Further twising the knife, Russia introduced legislation this spring that would compensate casino owners if the government decided to scrap any of its handful of gaming zones, but specifically exempted the Azov-City region from even applying for this compensation.
At the same time Russia issued its original Azov-City death sentence, the government expanded the Krasnaya Polyana zone’s boundaries to include the city of Sochi, in the hope that casinos would enable Sochi to maintain its tourism business following the 2014 Winter Olympics.
Now word emerges that the enlarged Krasnaya Polyana zone will welcome a new casino early in the new year. Russian affiliate News of Gambling quoted Dmitry Anfinogenov, deputy general manager of Casino Sochi in the Gorky Gorod ski resort, telling local TV that he planned to open a casino called Boomerang in the adjacent Rosa Khutor resort on January 4, 2019.
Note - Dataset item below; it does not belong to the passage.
DFT results

NaLi2Au (Fm-3m), (111) surface | PET-MAD | transition-state energy for NH3 dissociation (MLIP energies and geometries): 0.68 eV | MLIP molecular adsorption energy of NH3 (MLIP-relaxed structures): -0.58 eV | dissociative adsorption energy of NH3 with fragments on neighboring sites, relaxed and evaluated with a machine-learned potential: -0.88 eV
BaCoN (110) (Cmcm, orthorhombic) | PET-MAD | transition-state energy for NH3 dissociation (MLIP energies and geometries): -0.07 eV | MLIP molecular adsorption energy of NH3 (MLIP-relaxed structures): -0.68 eV | dissociative adsorption energy of NH3 with fragments on neighboring sites, relaxed and evaluated with a machine-learned potential: -0.46 eV
HoZrSb (001) (I4/mmm, tetragonal) | PET-MAD | transition-state energy for NH3 dissociation (MLIP energies and geometries): 0.31 eV | MLIP molecular adsorption energy of NH3 (MLIP-relaxed structures): -0.99 eV | dissociative adsorption energy of NH3 with fragments on neighboring sites, relaxed and evaluated with a machine-learned potential: -1.55 eV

There is presently only one other gaming venue in the Krasnaya Polyana region — the Bonus slots hall that opened in December 2017. The two venues attracted a whopping total of just over 55k customers in the month of August, which (amazingly) exceeded total customer traffic at the three Azov-City casinos by over 11k.
The Primorye gaming zone outside Vladivostok in Russia’s far east — where Azov-City operator CJSC Shambala is building a new casino — is by far the most successful of Russia’s geographically isolated gaming zones, which were established in 2009 in an apparent bid by Vladimir Putin to keep Russians from enjoying themselves. To which we say, mission accomplished, Vlad.